* **WHAT TO PRODUCE**: Lines to restate from the data below: from the one containing "Al -8.517 8.518 11.359" to the one containing "Al -17.031 14.188 14.189", both included. Give them again exactly, and only them.

* **MATERIAL FOR THIS EXERCISE**:
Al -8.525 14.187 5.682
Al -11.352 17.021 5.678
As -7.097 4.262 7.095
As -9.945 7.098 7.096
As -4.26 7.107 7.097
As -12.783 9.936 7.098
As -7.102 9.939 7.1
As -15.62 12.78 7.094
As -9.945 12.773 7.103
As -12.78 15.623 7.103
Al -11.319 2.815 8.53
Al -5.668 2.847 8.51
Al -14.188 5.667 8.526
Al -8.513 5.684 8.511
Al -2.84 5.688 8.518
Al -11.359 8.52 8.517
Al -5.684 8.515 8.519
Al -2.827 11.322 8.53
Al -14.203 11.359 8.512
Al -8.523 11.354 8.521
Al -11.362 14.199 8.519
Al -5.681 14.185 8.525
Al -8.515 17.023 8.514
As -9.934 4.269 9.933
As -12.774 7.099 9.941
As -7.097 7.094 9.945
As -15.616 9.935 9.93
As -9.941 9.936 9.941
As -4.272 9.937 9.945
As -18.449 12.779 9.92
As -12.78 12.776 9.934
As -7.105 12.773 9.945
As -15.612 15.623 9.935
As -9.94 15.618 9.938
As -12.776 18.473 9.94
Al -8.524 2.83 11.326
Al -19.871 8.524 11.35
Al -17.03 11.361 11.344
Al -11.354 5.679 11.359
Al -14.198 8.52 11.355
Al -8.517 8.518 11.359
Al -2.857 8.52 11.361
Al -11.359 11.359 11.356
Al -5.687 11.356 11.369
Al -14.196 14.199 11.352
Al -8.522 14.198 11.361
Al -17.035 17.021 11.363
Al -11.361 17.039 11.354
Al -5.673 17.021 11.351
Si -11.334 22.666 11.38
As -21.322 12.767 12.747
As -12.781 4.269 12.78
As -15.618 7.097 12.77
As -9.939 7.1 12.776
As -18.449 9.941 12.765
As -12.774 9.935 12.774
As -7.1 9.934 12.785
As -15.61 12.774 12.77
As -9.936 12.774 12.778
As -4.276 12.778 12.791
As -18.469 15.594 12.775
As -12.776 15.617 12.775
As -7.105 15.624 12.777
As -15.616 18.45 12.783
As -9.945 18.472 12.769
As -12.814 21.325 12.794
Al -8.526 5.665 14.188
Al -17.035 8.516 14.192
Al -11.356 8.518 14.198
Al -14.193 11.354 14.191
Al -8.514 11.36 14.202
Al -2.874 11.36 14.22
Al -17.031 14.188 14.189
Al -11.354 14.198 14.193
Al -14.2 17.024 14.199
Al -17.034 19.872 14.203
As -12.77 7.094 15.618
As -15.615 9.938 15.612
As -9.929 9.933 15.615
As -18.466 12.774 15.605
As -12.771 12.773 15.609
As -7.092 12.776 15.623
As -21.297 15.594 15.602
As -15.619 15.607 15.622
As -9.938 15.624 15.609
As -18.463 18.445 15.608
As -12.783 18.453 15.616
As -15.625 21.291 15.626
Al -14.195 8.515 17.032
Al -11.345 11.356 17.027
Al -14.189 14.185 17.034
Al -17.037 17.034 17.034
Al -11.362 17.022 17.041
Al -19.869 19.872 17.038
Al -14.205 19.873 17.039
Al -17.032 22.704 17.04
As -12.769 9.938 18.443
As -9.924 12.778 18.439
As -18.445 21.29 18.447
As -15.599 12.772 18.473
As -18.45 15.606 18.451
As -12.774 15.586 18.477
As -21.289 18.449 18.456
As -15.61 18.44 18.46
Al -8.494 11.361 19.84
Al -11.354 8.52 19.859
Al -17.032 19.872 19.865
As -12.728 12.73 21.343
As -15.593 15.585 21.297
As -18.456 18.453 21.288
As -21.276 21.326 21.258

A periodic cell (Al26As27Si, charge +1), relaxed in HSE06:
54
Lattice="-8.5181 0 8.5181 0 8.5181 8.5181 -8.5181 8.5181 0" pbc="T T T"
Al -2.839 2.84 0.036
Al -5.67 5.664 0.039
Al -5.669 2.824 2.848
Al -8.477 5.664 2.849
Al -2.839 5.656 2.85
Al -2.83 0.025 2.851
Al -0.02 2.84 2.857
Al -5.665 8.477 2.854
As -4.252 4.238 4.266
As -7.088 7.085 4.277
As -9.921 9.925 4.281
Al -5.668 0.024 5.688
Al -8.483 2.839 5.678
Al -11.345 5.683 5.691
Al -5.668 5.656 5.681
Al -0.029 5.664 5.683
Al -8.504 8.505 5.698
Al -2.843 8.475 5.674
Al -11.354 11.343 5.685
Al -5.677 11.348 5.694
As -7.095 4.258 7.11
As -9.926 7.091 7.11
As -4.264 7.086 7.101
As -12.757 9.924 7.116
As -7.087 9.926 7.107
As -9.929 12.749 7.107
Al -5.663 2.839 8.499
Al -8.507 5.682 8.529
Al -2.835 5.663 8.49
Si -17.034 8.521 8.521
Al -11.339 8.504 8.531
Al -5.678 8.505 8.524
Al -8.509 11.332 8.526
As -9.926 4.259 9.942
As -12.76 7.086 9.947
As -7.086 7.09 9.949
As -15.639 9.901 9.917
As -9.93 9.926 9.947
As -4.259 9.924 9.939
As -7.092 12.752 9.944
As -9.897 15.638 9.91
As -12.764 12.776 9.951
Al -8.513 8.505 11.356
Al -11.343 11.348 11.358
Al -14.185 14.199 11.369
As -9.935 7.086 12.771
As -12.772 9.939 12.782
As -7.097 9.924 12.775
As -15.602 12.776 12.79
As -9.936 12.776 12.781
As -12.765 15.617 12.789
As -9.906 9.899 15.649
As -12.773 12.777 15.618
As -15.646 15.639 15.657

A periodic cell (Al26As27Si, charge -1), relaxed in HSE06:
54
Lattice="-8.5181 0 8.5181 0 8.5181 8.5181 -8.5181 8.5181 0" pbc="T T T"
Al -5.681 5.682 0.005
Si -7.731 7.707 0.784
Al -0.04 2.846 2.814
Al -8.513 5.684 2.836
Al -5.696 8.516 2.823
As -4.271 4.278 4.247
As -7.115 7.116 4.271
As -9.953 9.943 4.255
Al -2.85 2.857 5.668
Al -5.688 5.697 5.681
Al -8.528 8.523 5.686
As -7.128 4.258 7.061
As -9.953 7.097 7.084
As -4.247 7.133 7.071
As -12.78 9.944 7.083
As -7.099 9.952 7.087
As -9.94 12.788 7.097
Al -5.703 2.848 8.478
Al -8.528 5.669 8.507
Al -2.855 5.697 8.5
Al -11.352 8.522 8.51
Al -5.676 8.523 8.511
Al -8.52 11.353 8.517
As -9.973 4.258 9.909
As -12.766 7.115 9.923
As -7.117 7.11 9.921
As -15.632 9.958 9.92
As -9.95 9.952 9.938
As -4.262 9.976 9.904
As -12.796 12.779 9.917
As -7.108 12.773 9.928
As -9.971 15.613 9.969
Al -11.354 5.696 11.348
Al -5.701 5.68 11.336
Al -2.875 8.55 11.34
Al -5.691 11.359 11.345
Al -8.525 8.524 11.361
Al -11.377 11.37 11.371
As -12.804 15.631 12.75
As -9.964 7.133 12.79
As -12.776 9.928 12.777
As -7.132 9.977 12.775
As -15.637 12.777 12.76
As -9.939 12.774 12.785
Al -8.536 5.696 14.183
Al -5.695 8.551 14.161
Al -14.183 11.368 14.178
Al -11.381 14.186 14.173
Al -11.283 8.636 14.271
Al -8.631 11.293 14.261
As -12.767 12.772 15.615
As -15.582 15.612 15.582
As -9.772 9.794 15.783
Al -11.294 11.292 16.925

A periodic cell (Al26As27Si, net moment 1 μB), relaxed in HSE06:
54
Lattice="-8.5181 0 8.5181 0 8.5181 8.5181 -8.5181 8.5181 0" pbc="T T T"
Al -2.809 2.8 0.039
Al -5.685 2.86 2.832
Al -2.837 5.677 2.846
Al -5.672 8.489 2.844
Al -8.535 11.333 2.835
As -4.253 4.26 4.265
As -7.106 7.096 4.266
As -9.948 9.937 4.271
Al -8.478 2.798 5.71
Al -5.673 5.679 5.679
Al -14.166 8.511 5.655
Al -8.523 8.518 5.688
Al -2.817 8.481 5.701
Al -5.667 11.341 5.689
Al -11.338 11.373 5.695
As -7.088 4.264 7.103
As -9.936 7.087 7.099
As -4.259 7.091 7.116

* **SOLUTION TO THIS PROBLEM**:
Al -8.517 8.518 11.359
Al -2.857 8.52 11.361
Al -11.359 11.359 11.356
Al -5.687 11.356 11.369
Al -14.196 14.199 11.352
Al -8.522 14.198 11.361
Al -17.035 17.021 11.363
Al -11.361 17.039 11.354
Al -5.673 17.021 11.351
Si -11.334 22.666 11.38
As -21.322 12.767 12.747
As -12.781 4.269 12.78
As -15.618 7.097 12.77
As -9.939 7.1 12.776
As -18.449 9.941 12.765
As -12.774 9.935 12.774
As -7.1 9.934 12.785
As -15.61 12.774 12.77
As -9.936 12.774 12.778
As -4.276 12.778 12.791
As -18.469 15.594 12.775
As -12.776 15.617 12.775
As -7.105 15.624 12.777
As -15.616 18.45 12.783
As -9.945 18.472 12.769
As -12.814 21.325 12.794
Al -8.526 5.665 14.188
Al -17.035 8.516 14.192
Al -11.356 8.518 14.198
Al -14.193 11.354 14.191
Al -8.514 11.36 14.202
Al -2.874 11.36 14.22
Al -17.031 14.188 14.189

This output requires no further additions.